If you want works BY an author, put the author's name into the box in the Advanced search and change the dropdown menu to author or use the author tags:
au: to search for works by a specific author
aa: To search by author of a review or full-length article (but not the author of the work being reviewed): aa: (stands for article author). To find reviews or articles by Smith, type: aa: smith
To search by author of a work being reviewed: ra: (reviewed author). To find reviews of original works by Smith, type: ra: smith
Authors' names can vary in the way that they are recorded and cited. Search for a particular author by putting the author's first name or initials and last name in quotation marks: "Shirley Abbott" or with the name reversed, with the last name or surname first, such as "Abbott, Shirley." You may find even more results with the name without the quotation marks, but not all of them will be the right person. Spacing counts. D.H.Lawrence, without a space between the period after the H and Lawrence, gets about six hundred results, but D.H. Lawrence, with the space, gets about eight thousand.

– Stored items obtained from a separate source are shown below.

K4ZnSb2 [R-3m, No. 166] by MACE-MPA-0 (machine-learned potential) → heat of formation -0.42 eV/atom
Hf2AlSi2 [Immm, No. 71] by r2SCAN+rVV10+SOC → heat of formation -0.69 eV/atom
LaY2Mn4Sn4 [Immm, No. 71] by r2SCAN → heat of formation -0.52 eV/atom
TiIrGe [Pnma, No. 62] by r2SCAN+rVV10 (remark: doubtful: it includes the strain energy of another functional's geometry) → heat of formation -0.79 eV/atom
Bi2SbTe [R-3m, No. 166] by rev-vdW-DF2 (remark: doubtful: it includes the strain energy of another functional's geometry) → heat of formation -0.03 eV/atom
Ti4Pt3NiGe4 [P-4m2, No. 115] by LDA (remark: doubtful: it includes the strain energy of another functional's geometry) → heat of formation -0.84 eV/atom
TaFe2Pt [I-4m2, No. 119] by optB88-vdW (remark: doubtful: it includes the strain energy of another functional's geometry) → heat of formation -0.29 eV/atom
Ti3Fe3AsP2 [P-62m, No. 189] by MACE-MPA-0 (machine-learned potential) → heat of formation -0.92 eV/atom
CuHg2AlTe4 [Pmn21] by optB88-vdW (remark: doubtful: it includes the strain energy of another functional's geometry) → heat of formation -0.23 eV/atom
Sr3Al3Ge2NbO14 [P321, No. 150] by PBEsol → heat of formation -2.74 eV/atom
BaCu2P2 [I4/mmm, No. 139] by PBEsol → heat of formation -0.59 eV/atom
InGa3PSb3 [P1, No. 1] by PET-OMAD-S (machine-learned potential) → heat of formation -0.11 eV/atom
V5Sn [Cmmm, No. 65] by PBEsol → heat of formation -0.05 eV/atom
Hf4Fe4Ir2Rh2AlIn3 [Fmm2, No. 42] by r2SCAN → heat of formation -0.45 eV/atom
Pb4CdTe2S3 [Immm, No. 71] by r2SCAN → heat of formation -0.55 eV/atom
Sc5AgSe6S2 [R3m, No. 160] by N12 → heat of formation -1.39 eV/atom
CsRh2As2 [I4/mmm, No. 139] by PET-OMat-S (machine-learned potential) → heat of formation -0.62 eV/atom
Sc6HfZr [Pmm2] by LDA (remark: doubtful: it includes the strain energy of another functional's geometry) → heat of formation 0.05 eV/atom
Mn5Fe3Co4Si4 [P-43m, No. 215] by PET-OMat-S (machine-learned potential) → heat of formation -0.41 eV/atom
In3GaAl2As6 [Cm] by r2SCAN+D3(BJ) (remark: doubtful: it includes the strain energy of another functional's geometry) → heat of formation -0.45 eV/atom
Sc2Cr2CSi2 [C2/m, No. 12] by r2SCAN → heat of formation -0.57 eV/atom
Cs2TeCl4I2 [I4/mmm, No. 139] by PET-OMat-S (machine-learned potential) → heat of formation -1.32 eV/atom
PtSnSe [Pca21, No. 29] by HSE06 (remark: doubtful: it includes the strain energy of another functional's geometry) → heat of formation -0.70 eV/atom
Re3PtFe4 [Fmm2] by r2SCAN (remark: doubtful: it includes the strain energy of another functional's geometry) → heat of formation 0.28 eV/atom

[r²SCAN+rVV10 shifted to the HSE06 gap] Br8CsSr2Y (P2/m): static refractive index n(0) = 1.74, optical dielectric constant = 3.02, real part of the complex refractive index at 589 nm = 1.77, optical birefringence (λ → ∞) = 0.033, double refraction for 589 nm light = 0.035, Abbe value = 31
[r²SCAN+rVV10] Mg2InSb2 (P-3m1): magnitude of the In quadrupole coupling constant = 24.2 MHz, highest NQR transition frequency for In = 4.03 MHz, EFG Vzz (Sb) = 3.95 ×10²¹ V/m², asymmetry parameter of the electric field gradient at Sb = 0.00, magnitude of the Sb quadrupole coupling constant = 51.8 MHz, highest NQR transition frequency for Sb = 15.6 MHz
[r2SCAN] InPd2Zn (P4/mmm): Pd 4d orbital occupancy per atom = 9.5, centroid of the occupied Pd 4d PDOS (EF = 0) = -3.28 eV, Zn 3d orbital occupancy per atom = 10, centroid of the occupied Zn 3d PDOS (EF = 0) = -7.45 eV, In 5s orbital occupancy per atom = 1.0, centroid of the occupied In 5s PDOS (EF = 0) = -6.76 eV
[r2SCAN] Zr2InGa (P4/mmm): formation energy = -0.52 eV atom⁻¹
[r2SCAN] Rh3Sc2Ti (P4/mmm): incompressibility = 159 GPa
[r2SCAN] half-Heusler MgNiSb (remark: metallic, and in good metals electrons carry most of the heat): electronic part of the thermal conductivity at 300 K derived from the electrical resistivity via the W–F law = 85 W m-1 K-1, bulk modulus divided by modulus of rigidity = 1.89, compressional wave velocity = 5.06 km s⁻¹, vt = 2.82 km s⁻¹, mean sound velocity vm = 3.14 km s⁻¹, Debye characteristic temperature = 355 K, minimum phonon thermal conductivity = 0.86 W m-1 K-1
[r²SCAN shifted to the HSE06 gap] F5SbSn (Cc): threshold energy for direct absorption of 1 per micrometer = 5.05 eV, calculated E_onset − Eg = 0.31 eV, threshold energy for direct absorption of 10 per micrometer = 5.14 eV, α_direct at λ = 589 nm = 0.00 per μm, limiting efficiency of a 0.5-micrometre-thick solar cell based on the direct absorption spectrum = 0.0 %
[r²SCAN+rVV10] PS2Ti2 (R-3m): unscreened plasma frequency = 3.30 eV, Fermi velocity vF (rms) = 3.94 ×10⁵ m/s, product of resistivity and mean free path = 18.8 ×10⁻¹⁶ Ω m², smallest principal plasma frequency = 1.52 eV, maximum plasma frequency = 3.89 eV, best-axis ρλ = 13.7 ×10⁻¹⁶ Ω m²
[r²SCAN+rVV10 shifted to the HSE06 gap] Te (R-3): refractive index for 589 nm light polarised normal to the c axis = 5.18, index of refraction along c at a wavelength of 589 nm = 4.17; vs observed: Te (P3121): refractive index 4.9 (single crystal, in the basal plane, 4 to 8 um, approximate), refractive index 6.37 (at 4300 nm, along c)
[r2SCAN] GaLaNiRhSb (P4/nmm), 121Sb Mössbauer spectrum: chemical isomer shift of antimony with respect to InSb = 2.01 mm/s, nuclear quadrupole coupling constant of antimony = 1.32 mm/s, EFG Vzz (Sb) = -3.00 ×10²¹ V/m², asymmetry parameter of the electric field gradient at Sb = 0.00
[r2SCAN] FePb3Zr5 (P63/mcm): electronic DOS at the Fermi energy = 0.62 per eV per atom
[r²SCAN+rVV10] C7H10NO5P (P-1): cell volume per atom = 8.8 Å³/atom; vs observed: volume 9.23 Å³/atom (100 K, diffraction)
[r2SCAN] NaO6Pr2Ru (P21/c): M_tot (excl. 4f) = 0.00 μB per formula unit
[r²SCAN+rVV10] NbPo2 (R3m): mean Bader charge on niobium atoms = 1.06 e, mean Bader charge on polonium atoms = -0.53 e
[r2SCAN] Ba2BiInO6 (Fm-3m): bulk modulus divided by modulus of rigidity = 1.64, compressional wave velocity = 5.60 km s⁻¹, vt = 3.24 km s⁻¹, mean sound velocity vm = 3.60 km s⁻¹, Debye characteristic temperature = 433 K, minimum phonon thermal conductivity = 1.1 W m-1 K-1
[r²SCAN+U] RaCoPoO6 (C2): m*_DOS (electrons) = 7.1 mₑ, conduction band effective density of states Nc at 300 K = 4.8e+20 cm⁻³, energy separation to the next conduction band of the same spin = 0.14 eV, effective mass of holes = 8.3 mₑ, hole density-of-states effective mass = 7.8 mₑ, hole effective density of states (Nv) at 300 K = 5.5e+20 cm⁻³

First-principles data

| crystal | case | theory | remark | E_vac − E_CBM [eV] |
|---|---|---|---|---|
| Mo1 S4 Te2 W2 | neutral molybdenum antisite on the tellurium site (Mo_Te) (next to 1 Mo and 2 W) in a sheet, 27-atom supercell | r²SCAN | doubtful | 3.5 |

According to GGA-PBEsol, Sr2ZnSbBi [Pmmn] has a formation energy of -0.77 eV/atom.

According to r2SCAN meta-GGA, V5Mo2 [I4/mmm] (at 5 GPa) has a lattice constant a of 3.015 Å, a lattice constant c of 20.88 Å, a density of 7.818 g/cm³, a mean distance to the nearest neighbour of 2.594 Å, a shortest distance from Mo to its first shell of neighbours of 2.607 Å and a longest distance from Mo to its first shell of neighbours of 2.624 Å.

At the GGA-PBEsol level, Na3Sc2AlSb3H3 [R3] (remark: doubtful) shows a mean electronic relative permittivity of 11.56 and a long-wavelength refractive index (mean over directions) of 3.401.

At the GGA-PBEsol level, NiK4P2S8 [P-1] (remark: doubtful) shows a hole mass (harmonic mean over directions) of 3.305 m_e.

According to r2SCAN meta-GGA, La4O2Te3S [Cm] has an electron effective mass of 0.53 m_e.

According to HSE06 hybrid DFT, ZnAu2Sr2Si5 [Amm2] (uniaxial strain ∥ [100]: -1%) has a volume of 19.7 Å³/atom.

According to SOGGA, Zn2Au2Ba [I4/mmm] has a density of states within about 0.2 eV of the Fermi level of 0.452 states/eV per atom.

According to GGA-PBEsol, B2 IrSc [Pm-3m] has a volume of 16.2 Å³/atom. Measurements on it find a volume of 16.48 Å³/atom (diffraction).

According to HSEsol, NiCu5Pt2 [I4/mmm] (under biaxial strain of -2% in the (100) plane) (remark: doubtful: the average over energy may be far from the value at the Fermi level itself, and can even change the other way) has a density of states within about 0.2 eV of the Fermi level of 0.345 states/eV per atom.

According to SG4, GaZnY2 [Immm] has a density of states within about 0.4 eV of the Fermi level of 0.633 states/eV per atom.

According to MACE-MPA-0 (machine-learned potential), Ge2Si3C2 [R3m] has a lowest optical phonon at the zone centre (negative if imaginary) of 46.22 cm⁻¹.

At the GGA-PBEsol level, GaRbC2O6 [R-3] (remark: without LO-TO splitting) shows a highest zone-center phonon of 1402 cm-1.

According to SevenNet-l3i5 (machine-learned potential), CuFeN [P4/nmm] has a lowest optical phonon at the zone centre (negative if imaginary) of 59.17 cm⁻¹.

At the r2SCAN meta-GGA level, Hf2TiSiO8 [I-4m2] (at 6 GPa) shows a computed band gap of 4.34 eV.

According to OFR2, cubic Laves phase Co2Nb (under biaxial strain of +1% in the (001) plane) has a computed band gap of 0.00 eV. In experiments on unstrained Co2Nb (MgCu2 type, Fd-3m), the band gap is 0 eV (a metal, no gap).

At the BEEF-vdW level, Au2Bi2O2SSe [P4mm] (remark: doubtful: the gap is so narrow that the bands may be inverted) shows a hole mass (harmonic mean over directions) of 0.407 m_e.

This will find works by an author with that name and works talking about or citing an author with that name. Be careful. Last names and initials in common can still cause confusion. Even a less common name will usually draw up more than one author's works.
JSTOR will show you what works by a particular author have been cited how many times in JSTOR, as shown in the image below, and as a separate link, in some publications that are visible to Google Scholar. These show in the boxes on the righthand side of the screen in the page view. You must be in the citation view to see these elements. But be cautious--not everything is visible to or searchable by Google, it sometimes treats other elements as names (Jasco, 2008) and it does not do well in distinguishing authors of the same name if the name is common, for example.
Some other databases, including Web of Science, APA PsycINFO, Ebsco Business Source Premier, Communication and Mass Media Complete, Sociological Abstracts, SciFinder and others will allow cited author searches for the journals and conference proceedings that they cover. Depending on what you are seeking, you may be better off looking for cited references in something other than JSTOR.